The low temperature thermodynamic properties of superfluid solutions of 3He in 4He

Abstract

The low temperature thermodynamic properties of dilute solutions of 3He in 4He are reviewed. The main emphasis is on experiments and theoretical work performed since the discovery that some 3He remains in solution even at T = 0. The experiments include measurements of the heat capacity, phase-separation, equation of state, osmotic pressure, heat of mixing, nuclear magnetic susceptibility and first- and second-sound velocities. The discussion is limited to 3He concentrations below about 15% and temperatures small enough ( T ⪅0.6 K) that the contributions from thermal phonons and rotons are neglible. The dependence of the various properties on temperature, concentration and, where data exist, pressure is described and analyzed in terms of various simple theories of helium solutions. The original theory is that of Landau and Pomeranchuk in which the 3He impurities are supposed to behave as free Fermi excitations of effective mass m where m depends only on the pressure. The “Fermi entropy model”, which is useful in the analysis of thermodynamic data at finite temperature, is an empirical generalization of the Landau-Pomeranchuk theory in which the entropy is still given by the ideal Fermi gas formula, but the effective mass is allowed to depend on concentration as well as pressure.
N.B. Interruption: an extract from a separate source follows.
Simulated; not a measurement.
{"formula": "Lu2MgS4", "space_group": "Fd-3m", "property": "relaxed structure and formation energy", "method": {"name": "r²SCAN", "program": "dft", "known_error": "On compounds other than oxides and halides in our tests, it missed measured formation enthalpies by 0.06 eV per atom and volumes by 1.6% on average. Its competing phases and elements may have used any of our builds. Put on one zero, their energies agreed within 0.13 meV per atom in nine of ten, but about one magnetic run in fifty ended in another state."}, "notes": ["A learned potential took the relaxation's first steps, and DFT finished it. No distortion of lower symmetry was looked for, except any that an order of spins or orbitals brings, so the crystal may be unstable against one.", "The hull is built from a list of measured and predicted phases of these elements, in the same method. Most of those were relaxed by a learned potential and then loosely by DFT, which in a few left the potential's cell as it was.", "The formation energy is relative to hcp Lu (ferromagnetic in r²SCAN, unlike the real metal; the moments lower that metal by about 25 meV per Lu atom), hcp Mg and orthorhombic S₈.", "The gap in r²SCAN is typically 20 to 30% too narrow, by our tests."], "values": {"formation_energy_eV_per_atom": -2.153, "energy_above_hull_meV_per_atom": 0, "cohesive_energy_eV_per_atom": 5.32, "band_gap_eV": 2.33, "gap_is_direct": true, "least_direct_gap_eV": 2.33, "density_g_per_cm3": 5.08, "volume_Å3_per_atom": 23.44, "magnetic_order": "none", "dimensions_of_bonding": 3, "is_polar": false, "nearest_neighbours_Å": {"Mg–S": 2.48, "Lu–S": 2.68}, "neighbours": {"Lu": "6 S at 2.68 Å [LuS₆ octahedron]", "Mg": "4 S at 2.48 Å [MgS₄ tetrahedron]", "S": "1 Mg at 2.48 Å and 3 Lu at 2.68 Å"}, "shortest_distances_of_other_pairs_Å": {"Lu–Lu": 3.87}, "lowest_mixture_of_other_formulas": [{"formula": "Lu2S3", "space_group": "Fddd", "share_of_atoms": 0.714, "formation_energy_eV_per_atom": -2.325, "structure_is_by_analogy": true}, {"formula": "MgS", "space_group": "Fm-3m", "share_of_atoms": 0.286, "formation_energy_eV_per_atom": -1.677, "structure_is_from": "the Materials Project"}], "energy_above_that_mixture_meV_per_atom": -13}, "measured": ["Measured at an unlisted temperature: a = 10.949 Å (Comptes Rendus Hebdomadaires des Seances de l'Academie des Sciences 258, 2585, 1964; COD 1536482). The relaxed volume is the same. In the measured cell, the relaxed fractional coordinates put every atom within 0.13 Å of its measured place. One Mg atom's 4 nearest S in the measured crystal lie at a mean of 2.35 Å, and in the relaxed one the same atoms lie at a mean of 2.48 Å. Either the calculation or the measurement may be at fault, since published coordinates are often much less sure than the cell.", "Measured: volume 23.44 Å³/atom (diffraction)."], "structure": {"origin_choice": 2, "cell": {"a": 10.95}, "sites": [["Lu", "16c", 0, 0, 0], ["Mg", "8b", 0.375, 0.375, 0.375], ["S", "32e", 0.2443, 0.2443, 0.2443]], "relaxed_in": "r²SCAN", "before_relaxation": {"source": "a measured one from the Crystallography Open Database", "space_group": "Fd-3m", "origin_choice": 2, "cell": {"a": 10.949}, "sites": [["Lu", "16c", 0, 0, 0], ["Mg", "8b", 0.375, 0.375, 0.375], ["S", "32e", 0.251, 0.251, 0.251]]}}, "notes_on_the_results": {"notes": ["Through its 6 S, Lu shares edges with 6 Lu, and corners with 6 Mg. Through its 4 S, Mg shares corners with 12 Lu.", "Learned potentials relaxed some other structures of this formula and put them higher, and DFT didn't calculate them, so one may still be lower. The nearest are in space groups Pnma and Pca2_1, and are estimated to lie about 40 and 40 meV per atom higher.", "The relaxed crystal is itself among the listed phases, one from the Materials Project, and the Materials Project or the COD lists a sample in its space group.", "No moments survive from a start with parallel spins.", "The band gap is direct, at Γ."]}, "run_times": {"relaxation_and_ground_state": ["r²SCAN single point, 2 runs (14 atoms): 9 s (5×5×5 k-mesh) and 11 s (3×3×3 k-mesh, spin-polarised) on 4 vCPUs (AMD EPYC).", "r²SCAN relaxation (14 atoms, 3×3×3 k-mesh, 5 steps): 8 s on 4 vCPUs (AMD EPYC).", "r²SCAN single point with band energies, 2 runs (14 atoms, 3×3×3 k-mesh): 6 s (bands at 2 k-points) and 7 s (bands at 20 k-points) on 4 vCPUs (AMD EPYC).", "Together these used 2.7 vCPU-minutes."]}}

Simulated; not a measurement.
{"material": "amorphous As₂₄Ga₁₄Sb₁₄Se₄₈", "family": "infrared chalcogenide glasses", "design": {"base": "Se", "second": "Ga", "second_percent": 14, "third": "As", "third_percent": 24, "fourth": "Sb", "fourth_percent": 14}, "nominal_atomic_percent": {"As": 24.0, "Ga": 14.0, "Sb": 14.0, "Se": 48.0}, "method": "A learned potential (a NEP) cooled 6 melts of about 100 atoms (starting temperature 1200 K) at 0.7 K/ps, under 0.3 GPa, and another, PET-MAD, annealed them. r²SCAN+rVV10 then relaxed each glass's atoms and volume at 0 K. The melts were cooled under a load, which was chosen to bring six trial glasses near their measured densities. So fast a quench leaves more disorder than a real glass has, and the composition may really crystallise or unmix. VASP then calculated the cells in r²SCAN+rVV10 at one k-point, without spin. A learned potential proposes how the ions follow a strain or a field, and directions in which it slides are pinned. That can leave one cell's modulus a fifth too high. The moduli are Voigt's averages, an upper bound. Neighbours are counted within 0.4 Å of the sum of their covalent radii but not across four-membered rings, and their means are over the atoms. The mean bond length averages each kind of bond's median. The formation energy is from the elements' crystals and molecules, with no correction. The electrons' responses are plain r²SCAN's. The spectrum is of independent electrons on a finer mesh, with the empty bands raised by HSE06's shift. Tauc's line is fitted where α is 100,000 to 400,000 per cm. The index is at 1550 nm, from that spectrum alone. The index leaves out the defects' absorption, below the Tauc gap or under 0.25 eV in r²SCAN. A nearly gapless cell's index can be a fifth from the others'.", "check_against_measurements": {"summary": "Against measurements on chalcogenide films and glasses, this method's mean error, and its root-mean-square error in a change, were: density 3% low and 4% (32 cases, and 1 with no value); Young's modulus 14% low and 20% (32 cases); index 7% high and 11% (18 cases); dielectric constant κ 4% high and 24% (8 cases, and 2 with no value); Tauc gap 22% low and 29% (27 cases). Over amorphous materials of all sorts, they were 1% high and 2% for 50 bond lengths, and 1% high and 13% for 53 coordination numbers. Between like materials the Tauc gap did no better than predicting no change. There were too few cases to judge dielectric constant κ. No formation energy or thermal conductivity was compared.", "properties": {"density": {"bar": "met", "least_change_taken_as_resolved": "10%"}, "Young's modulus": {"bar": "missed, with an error in a change of 20%, against a bar of 13% and 44% for predicting no change", "least_change_taken_as_resolved": "22%"}, "refractive index": {"bar": "missed, with an error in a change of 11%, against a bar of 3.5% and 22% for predicting no change", "least_change_taken_as_resolved": "13%"}, "mean bond length": {"bar": "missed, with an error in a change of 2.7% among films, against a bar of 2% and 22% for predicting no change", "least_change_taken_as_resolved": "4%"}, "mean coordination number": {"bar": "missed, with an error in a change of 13% (15% among films), against a bar of 10% and 69% for predicting no change", "least_change_taken_as_resolved": "17%"}}, "failed": {"Tauc gap, between like materials": "an error in a change of 29%, against a bar of 9% and 24% for predicting no change"}}, "remarks": ["Tauc's line is fitted to the cells' mean r²SCAN spectrum of independent electrons, raised by that much, where α is 100,000 to 400,000 cm⁻¹."], "density_g_per_cm3": {"mean": 4.884, "standard_error": 0.018, "cells": 6}, "youngs_modulus_gpa": {"mean": 24.198, "standard_error": 0.624, "cells": 6}, "refractive_index": {"mean": 3.157, "standard_error": 0.004, "cells": 4}, "static_dielectric_constant": {"mean": 17.703, "standard_error": 1.011, "cells": 3}, "tauc_gap_ev": {"mean": 1.233, "standard_error": 0.049, "cells": 4}, "mean_coordination": {"mean": 2.84, "standard_error": 0.01, "cells": 6}, "mean_bond_length_angstrom": {"mean": 2.51, "standard_error": 0.003, "cells": 6}, "formation_energy_ev_per_atom": {"mean": -0.236, "standard_error": 0.002, "cells": 6}, "neighbours": {"As": {"As": {"number": 1.611, "median_distance_angstrom": 2.501}, "Ga": {"number": 0.062, "median_distance_angstrom": 2.474}, "Sb": {"number": 0.438, "median_distance_angstrom": 2.714}, "Se": {"number": 0.951, "median_distance_angstrom": 2.421}}, "Ga": {"As": {"number": 0.107, "median_distance_angstrom": 2.474}, "Se": {"number": 3.881, "median_distance_angstrom": 2.424}}, "Sb": {"As": {"number": 0.75, "median_distance_angstrom": 2.714}, "Sb": {"number": 0.095, "median_distance_angstrom": 2.961}, "Se": {"number": 2.333, "median_distance_angstrom": 2.648}}, "Se": {"As": {"number": 0.476, "median_distance_angstrom": 2.421}, "Ga": {"number": 1.132, "median_distance_angstrom": 2.424}, "Sb": {"number": 0.681, "median_distance_angstrom": 2.648}}}, "spectrum": {"note": "Near and below the gap it includes the defect states that so fast a quench leaves.", "photon_energy_ev": [0.2, 0.7, 1.2, 1.7, 2.2, 2.7, 3.2, 3.7, 4.2], "epsilon_2": [0.0, 1.319, 1.312, 2.44, 5.209, 8.099, 10.066, 10.799, 10.952]}, "notes_on_the_results": {"remarks": ["Cell 1 gave no response to a field. Its gap in r²SCAN is under 0.25 eV, which is too narrow for a finite field.", "HSE06's highest filled and lowest empty levels at Γ, which may be a defect's, lie 0.40, 1.25, 0.77, 1.06 eV apart in the cells. It puts the six levels on each side of the gap 0.40 eV further apart, on average, than r²SCAN does.", "The cells' own indices are 3.150, 3.152, 3.155, 3.170, and those cells' mean density is 4.881 g/cm³."]}, "run_times": ["melt and quench on a learned NEP in LAMMPS, and an anneal on PET-MAD-S 1.6, 6 runs (100 atoms): 1,082 to 1,178 s each on 4 vCPUs (AMD EPYC).", "r²SCAN+rVV10 relaxation in VASP, 6 runs (100 atoms): 430 to 1,835 s each on 16 vCPUs (AMD EPYC, Intel Xeon).", "r²SCAN response to a field in VASP, with no result: 70 s on 16 vCPUs (Intel Xeon).", "r²SCAN+rVV10 elastic constants in VASP, 6 runs (100 atoms): 543 to 880 s each on 16 vCPUs (Intel Xeon).", "HSE06 levels in VASP, 4 runs (100 atoms): 119 to 161 s each on 16 vCPUs (Intel Xeon).", "r²SCAN optical spectrum in VASP, 4 runs (100 atoms): 397 to 572 s each on 16 vCPUs (AMD EPYC, Intel Xeon).", "r²SCAN response to a field in VASP, 3 runs (100 atoms): 1,205 to 2,407 s each on 16 vCPUs (AMD EPYC, Intel Xeon).", "r²SCAN+rVV10 force constants in VASP, 3 runs (100 atoms): 407 to 481 s each on 16 vCPUs (AMD EPYC, Intel Xeon)."]}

The most accurate theory (“dilute solution theory”) includes the effects of interactions between 3He excitations, and it is developed here as an expansion of the ‘osmotic energy’, U − N 4 μ 4, in terms of the 3He quasi-particle distribution function. Various theories of the effective interaction potential and its relation to the transport properties are reviewed. The results of the experiments are compared with the predictions of the theory, based on the most recent conjectures for the interaction potential, only in the limit of T → 0 at zero pressure. The one exception is the normal mass density of the 3He component ϱ n for which the theory is compared with the results of second sound experiments at all temperatures such that the effects of thermal phonons and rotons are neglible. Finally, application of the solution thermodynamics is made to the theory of dilution refrigerators.